Musical alternative to the morning’s radio news

Julie Fowlis | My Love is on the High Seas’

Link


Long Read of the Day

Consuming Joyce: 100 Years of Ulysses in Ireland

Terrific review by Hugh Haughton in The Literary Review of John McCourt’s marvellous (and mortifying) account of how, over a century, my fellow-countrymen moved from regarding Joyce’s novel as an “Odyssey of the sewer” to being celebrated “the great Irish book of the twentieth century”. It’s not a pretty story, but the good news is that we got there in the end.

Beautifully written review. Worth a read.


North Korea Hacked Him. So He Took Down Its Internet

This is really lovely. Just over a year ago, an independent US hacker who goes by the handle P4x was himself hacked by North Korean spies. He managed to prevent them from swiping anything of value from him, but he felt unnerved by the idea of state-sponsored hackers targeting him personally — and by the lack of any visible response from his government.

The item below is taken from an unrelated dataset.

AuVO2 (gold vanadium oxide) (#166); PET-OMat-S (machine-learned potential); elastic constant C11 -0.39 GPa; elastic constant C12 288.4 GPa; elastic constant C13 0.95 GPa; elastic constant C33 23.69 GPa; elastic constant C44 2.45 GPa
RbK2Mn2F7 (rubidium potassium manganese fluoride) (#139); r²SCAN (remark: not the ground state); volume 15.9 Å³/atom
intermetallic AgAuCu3Al5 (#8); PBE; lattice constant a 12.39 Å; lattice constant b 4.185 Å; lattice constant c 7.358 Å; density 6.702 g/cm³; mean distance to the nearest neighbour 2.514 Å; β of the conventional cell 125.0 °
Ca1 Mg1 O1 S1 (#11), Pm site ordering, fraction of unlike pairs = 50%; PBEsol; volume 15.3 Å³/atom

So he took matters into his own hands and launched a series of very effective Denial of Service attacks on various parts of the North Korean cyber-infrastructure.

This Wired report tells the whole story, and it’s a fascinating read. But in a way, it corroborates something that I wrote years ago about the paradox of asymmetrical warfare. My argument was that the most intelligent strategy an underdog nation threatened by a superpower could adopt was not to buy conventional weapons but to invest in building an elite cadre of sophisticated computer hackers who could go after the critical infrastructure of its adversary.

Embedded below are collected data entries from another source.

First-principles data

| Formula | Symmetry | experimental value | Theory | Calculated min. direct gap [eV] |
|---|---|---|---|---|
| Pb2Ti7SnO20 | P2/c | - | HSE06 | 3.56 |
| gudmundite (FeSbS) | - | - | HSE06 | 1.70 |
| Ba2CuO2At | Pmmn | - | HSE06 | 3.43 |
| Na2CdCl4 | Pbam | - | r²SCAN | 4.42 |
| CaZn2P2 | P-3m1 | - | HSE06 | 1.95 |
| Y2ZnO3S | P63mc | - | HSE06 | 4.68 |
| barium arsenide | Cmcm | - | HSE06 | 0.07 |
| Mg2GeSe4 | I-4 | Mg2GeSe4 (orthorhombic, Pnma): band gap 2.02 eV (single crystal) | HSE06 | 2.61 |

DFT results

chromium (Im-3m, cubic)
functional: PBEsol
remark: doubtful
highest phonon frequency at q = 0 for the cell used in the calculation: 305.0 cm⁻¹
νH: 0.289
isotropic aggregate VP: 7.782 km/s
transverse acoustic velocity vT in polycrystalline form: 4.236 km/s
Debye temperature (elastic): 629.8 K
lab value: Poisson's ratio 0.21 (293 K), longitudinal speed of sound 6622 m/s, or 6.622 km/s (bcc, polycrystal), transverse speed of sound 4.03 km/s (polycrystal, 293 K), Debye temperature 630 K (compiled low-temperature limit)

AlB3N4 (P6_3mc, hexagonal)
functional: PBEsol
highest phonon frequency at q = 0 for the cell used in the calculation: 1046 cm⁻¹
mixing energy relative to AlN and BN in the P63mc structure: 218.5 meV/atom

Why? Two reasons: hackers are much cheaper than kinetic weapons; and secondly, the underdog can act with impunity because his lack of a critical Internet infrastructure means that he’s largely immune to devastating cyber-counter-attack. This is not the case for, say, the US vis-a-vis China or Russia, and it explains why Biden (and Obama before him) seems to have backed away from massive retaliation for Chinese and Russian cyber-espionage.

P4x’s counter-attack on North Korea was successful for various reasons — which are discussed in the article. He succeeded in temporarily shutting down critical servers and at one stage cutting North Korea off from the rest of the world. But even as he did so, his attacks probably had little effect on the daily life of the country — because it’s primarily an offline state, and therefore largely impervious to cyber offensives. The same cannot be said for those of us who live in advanced industrial societies.


My commonplace booklet

 Rotterdam bridge to be dismantled so Jeff Bezos’ yacht can pass through.

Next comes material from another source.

Compound  Space group  Case  Theory  Result  measured
WGeSi  I4mm  Al(Si) defect, 1/9 substitution  GGA-PBEsol  unit cell dimension a 3.259 angstrom; cell length c 8.043 angstrom; average bond length at the dopant site (10 nearest neighbors) 2.684 angstrom; volume change per atom 0.499 %  -
Li2AuGa  F-43m  -  r²SCAN  unit cell dimension a 6.164 angstrom; ρ_calc 7.957 g/cc; average nearest-neighbor distance 2.669 angstrom; closest atom–atom distance 2.669 angstrom  a = 6.188 Å (diffraction)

The Koningshavenbrug, known to Rotterdammers as De Hef, was renovated in 2017 and the council pledged at the time it would never be dismantled again. But that promise is now set to be broken, Rijnmond said, to let Bezos’ yacht through. The bridge, placed over the river in 1927, has had a central role in city’s history and was heavily damaged during the bombardment of Rotterdam in May 1940. The bridge is now officially protected.

Bezos’ three-masted yacht is being built by the Oceano shipyard in Alblasserdam but is too big to pass under the bridge when the central section is raised to its full height. Now Oceano and Bezos have approached the council about temporarily dismantling the bridge at their cost.

Money talks. It’s a universal language.